Increase in CPU usage over time

Hi,
I host my nakama server on GCP for a relatively small multiplayer game. It usually hosts around 150 concurrent users. My problem is the CPU usage keeps increasing every day even though I have almost the same number of players.

When I checked the nakama admin console, I noticed, when the CPU usage is increased, the number of goroutines fluctuates like crazy, it jumps from e.g. 700 to 45000. Please see the secreenshots which were taken 2-3 secs apart.

Because of the increasing CPU usage over time, I need to restart the server every 4-5 days. After the restart it drops from 100% to 7-8% hosting same number of players and then it increases every day until I do a manual restart. You can see the screenshot of CPU usage for the last 5-6 days (there was a manual restart when the CPU usage reached to 100%).

Screenshots:


I don’t use any plugin or any custom code, the server version is: 2.11.1+5a218d6a

Do you know why it is happening?

@briar Please can you upgrade to the 2.12.0 release of the server and report back if you still have issues? Also please leave a note for what features of the game server you use at the moment. i.e. Leaderboards, chat, friends, matchmaker, etc, etc.

@novabyte, we only use mathcmaker, we don’t use leaderboards, chat or friends.

@briar I was hoping you’d give a list of what features of the server you do use not to list what you don’t use from those I’ve mentioned. Please share that list.

Also share an export of the full server configuration YML from the Dev Console UI.

» **TASK DETAILS**:
Please answer these questions using the forum thread on rising CPU usage.
1. About how many concurrent users does the server usually host?
2. To what level does CPU usage drop after a restart?
3. Which release of the server is @briar asked to upgrade to?

» **INFORMATION GIVEN**:

Formula  Theory  Remark  per-atom formation energy [eV/atom]
amorphous Si53Ta28Au19 oxide  ML-DFT (r2SCAN)  a learned potential made the glass  -2.68
a-Sr–Si–O–N (30.3 at.% Sr, 16.3 at.% Si, 34.2 at.% O and 19.2 at.% N)  ML-DFT (r2SCAN)  a learned potential made the glass  -2.33
amorphous La59Sb41 oxynitride with 16% N  ML-DFT (r2SCAN)  a learned potential made the glass  -2.50
a-Si–Sc–O–N (26 at.% Si, 11.7 at.% Sc, 48 at.% O and 14.3 at.% N)  ML-DFT (r2SCAN)  a learned potential made the glass  -2.65
a-Y14Si11.2Ti5.2Ta4.5O65.1  ML-DFT (r2SCAN)  a learned potential made the glass  -3.31
a-GeAsTeSe (atomic ratio Ge:As:Te:Se = 18:38:8:36)  ML-r2SCAN+D3  a learned potential made the glass  -0.02
amorphous Ge92Ta8 oxynitride with 14% N  ML-DFT (r2SCAN)  a learned potential made the glass  -1.93
a-Ti–Si–O–N (19 at.% Ti, 16.8 at.% Si, 49.4 at.% O and 14.8 at.% N)  ML-DFT (r2SCAN)  a learned potential made the glass  -2.46
a-Si13.1La13.1Al11.2O62.6  ML-DFT (r2SCAN)  a learned potential made the glass  -3.30
a-Si–Ta–Sc–O–N (21.7 at.% Si, 11.6 at.% Ta, 2.9 at.% Sc, 38.3 at.% O and 25.5 at.% N)  ML-DFT (r2SCAN)  a learned potential made the glass  -2.13
a-GaSbS (atomic ratio Ga:Sb:S = 14:16:70)  ML-r2SCAN+D3  a learned potential made the glass  -0.26
a-GeAsSeS (atomic ratio Ge:As:Se:S = 18:32:22:28)  ML-r2SCAN+D3  a learned potential made the glass  -0.10
a-Si–Y–O–N (30.1 at.% Si, 7.5 at.% Y, 44.3 at.% O and 18.1 at.% N)  ML-DFT (r2SCAN)  a learned potential made the glass  -2.47
a-Si–Al–Y–O–N (27.4 at.% Si, 8.1 at.% Al, 1.5 at.% Y, 50.4 at.% O and 12.6 at.% N)  ML-DFT (r2SCAN)  a learned potential made the glass  -2.54
a-SiSbTeSe (atomic ratio Si:Sb:Te:Se = 8:12:12:68)  ML-r2SCAN+D3  a learned potential made the glass  -0.10
a-AsSbSeS (atomic ratio As:Sb:Se:S = 16:7:50:27)  ML-r2SCAN+D3  a learned potential made the glass  0.01
amorphous As28La25Al24Mg23 oxide  ML-DFT (r2SCAN)  a learned potential made the glass  -2.93
a-Si22.4Al8.5La4.6O64.5  ML-DFT (r2SCAN)  a learned potential made the glass  -3.07
a-Si27.9Sc6.5O65.6  ML-DFT (r2SCAN)  a learned potential made the glass  -3.03
a-Mg21.5Si10.9Ti8.1O59.5  ML-DFT (r2SCAN)  a learned potential made the glass  -2.98
amorphous Sb67Mg33 oxynitride with 20% N  ML-DFT (r2SCAN)  a learned potential made the glass  -1.73
a-Si25.3Al5.1Ti3.8O65.8  ML-DFT (r2SCAN)  a learned potential made the glass  -2.95
amorphous Ge17Ga5S67Te11  ML-r2SCAN+D3  a learned potential made the glass  -0.17
amorphous Si87Ta13 oxynitride with 6% N  ML-DFT (r2SCAN)  a learned potential made the glass  -2.77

Estimates, from a fitted model

# ML-estimated elastic constant C44 [gigapascals]; ML-estimated temperature of fusion [K]; ML-estimated enthalpy of formation from the elements [eV per atom]; ML-estimated Young modulus [GPa]
Ce<sub>0.18</sub>La<sub>0.82</sub>, 17, 1100, -0.03, 36.2
Fe<sub>12</sub>S<sub>5</sub>, 51, 1200, -0.27, 124
TlIr<sub>2.94</sub>Pd<sub>0.06</sub>, 67, 1700, 0.18, 183
GdHI4, 6.3, 690, -1.11, 18.3
F3HgTl, 9, 670, -1.65, 34.2
Ca(AsO<sub>2</sub>)<sub>2</sub>, 18, 940, -2.03, 56
Ge<sub>0.515</sub>Si<sub>0.515</sub>Te, 16, 810, -0.17, 36.8
Ni0.01Ru0.99, 190, 2500, -0.01, 475
Bi<sub>0.6</sub>Ge<sub>0.4</sub>, 18, 540, 0.01, 43.0
Fe<sub>2.95</sub>Al<sub>0.1</sub>Ga<sub>0.9</sub>, 120, 1500, -0.14, 147
Bi3AgRh2S8, 21, 1100, -0.40, 69
Mn<sub>3</sub>Al<sub>2</sub>(GeO<sub>4</sub>)<sub>3</sub>, 90, 1800, -2.44, 208
CsCr3Cl10, 9, 800, -1.56, 30.2
Yb2Pt2S7, 30, 1400, -1.11, 77
LiHoO<sub>2</sub> (R-3m), 52, 2200, -3.24, 143
Si<sub>2</sub>N (P6<sub>2</sub>22), 67, 1600, -0.43, 214
KPb<sub>2</sub>Cl<sub>9</sub>, 7.0, 470, -1.00, 14.7
Li<sub>3</sub>Sb<sub>2</sub>F<sub>13</sub>, 21, 670, -2.71, 41.9
WIr<sub>0.151</sub>C<sub>0.8559</sub>, 170, 2700, -0.10, 438
Er<sub>2</sub>CoGa<sub>4</sub>Ge<sub>2</sub>, 45, 1300, -0.61, 121
CuSi, 65, 940, -0.04, 157
RbBrCl<sub>2</sub>, 3.6, 430, -1.22, 12.6
Ni<sub>4</sub>BF<sub>11</sub>, 30, 1200, -2.41, 86
Y2Sc3V3N6O30, 24, 970, -1.83, 63
Cs3NaCr2O8, 12, 1100, -2.10, 35.3
Ce2Ge2Ru4Rh, 55, 1700, -0.67, 153
GdNi2RuB2, 90, 1800, -0.52, 233
In2PCl9, 5.8, 390, -1.10, 14.3
Nb<sub>0.2</sub>Ta<sub>0.8</sub>B<sub>1.97</sub>, 240, 3300, -0.68, 545
TlLaSe<sub>2</sub>, 22, 1500, -1.58, 51
TiBeNb, 59, 1800, -0.11, 150
Sr<sub>3</sub>MgSb<sub>2</sub>O<sub>9</sub>, 58, 2000, -2.66, 177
| formula | space group | case | functional | remark | result |
|---|---|---|---|---|---|
| tetragonal HgPbHf2O6 | I4mm, #107 | - | ML-r²SCANh | without LO-TO splitting | top optical phonon 794 cm⁻¹ |
| triclinic Ag2Br4CuDy2O15 (011) | P-1, no. 2 | from the bulk band edges | ML-HSE06 | 4f levels left out | ionization potential 7.8 eV |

Estimates from a network trained on simulations (not simulated directly):

* Sr$_3$Si$_3$P$_2$H$_4$ [P$\bar{4}$], evaluated at temperature T = 300 K: ML-r2SCAN frequency at 90% cumulative lattice thermal conductivity 105 cm⁻¹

» **TASK SOLUTION**:
1. Around 150.
2. 7-8%.
3. 2.12.0.